I have 2 tables within Lake Database in Synapse (Parquet). It is running in Spark. 1 table with 10 billion rows (tableA) and the other 10 million rows (tableB). I want to delete the 10 mill rows from tableA insert/overwrite with the new data from tableB.
This was my old SQL code from Stored Proc as a reference (not important), but now need in Spark code.
Delete data1
from TableA data1
where exists (
select 1
from TableB data2
where data1.Country = data2.Country
and data1.Year = data2.Year
and data1.Month = data2.Month
and data1.Store_cd = data2.Store_cd
and data1.SKU = data2.SKU
);
Spark suggest to load as df and filter, which 10 billion rows is not feasible.
tried a simple Delete ->
[UNSUPPORTED_FEATURE.TABLE_OPERATION] The feature is not supported: Table spark_catalog
.dbo
.table1
does not support DELETE. Please check the current catalog and namespace to make sure the qualified table name is expected, and also check the catalog implementation which is configured by "spark.sql.catalog".

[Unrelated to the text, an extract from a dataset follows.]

Simulation summary

trigonal SnGe12Si3 (space group P3m1, No. 156) by PBEsol (remark: without LO-TO splitting) => highest optical phonon frequency at Γ 389 1/cm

It depends on what kind of table you have (Can you share the DML?) and how it's partitioned.
If it's a Synapse table then you can use Synapse's MERGE
T-SQL statement.
If using pure apache-spark syntax, you might be able to use DML commands, INSERT TABLE or LOAD, depending on how your data is partitioned and all. You might end up re-writing the whole table (if e.g. tableB has data for every partition in tableA).
E.g.
-- in an atomic operation, 1) delete rows with ssn = 123456789 and
-- 2) insert rows from persons2
INSERT INTO persons REPLACE WHERE ssn = 123456789 SELECT * FROM persons2
It might be easier, and a little more platform independent, to use delta table format as Jon suggested. In which case you can simply use the MERGE INTO
statement. Something like:
MERGE INTO tableA
USING tableB
ON tableA.pk1 = tableB.pk1 AND tableA.pk2 = tableB.pk2
WHEN MATCHED
THEN UPDATE SET
pk1 = tableB.pk1,
pk2 = tableB.pk2,
col1 = tableB.col1,
col2 = tableB.col2
WHEN NOT MATCHED
THEN INSERT (
...
)
VALUES (
tableB.pk1,
tableB.pk2,
tableB.col1,
tableB.col2,
)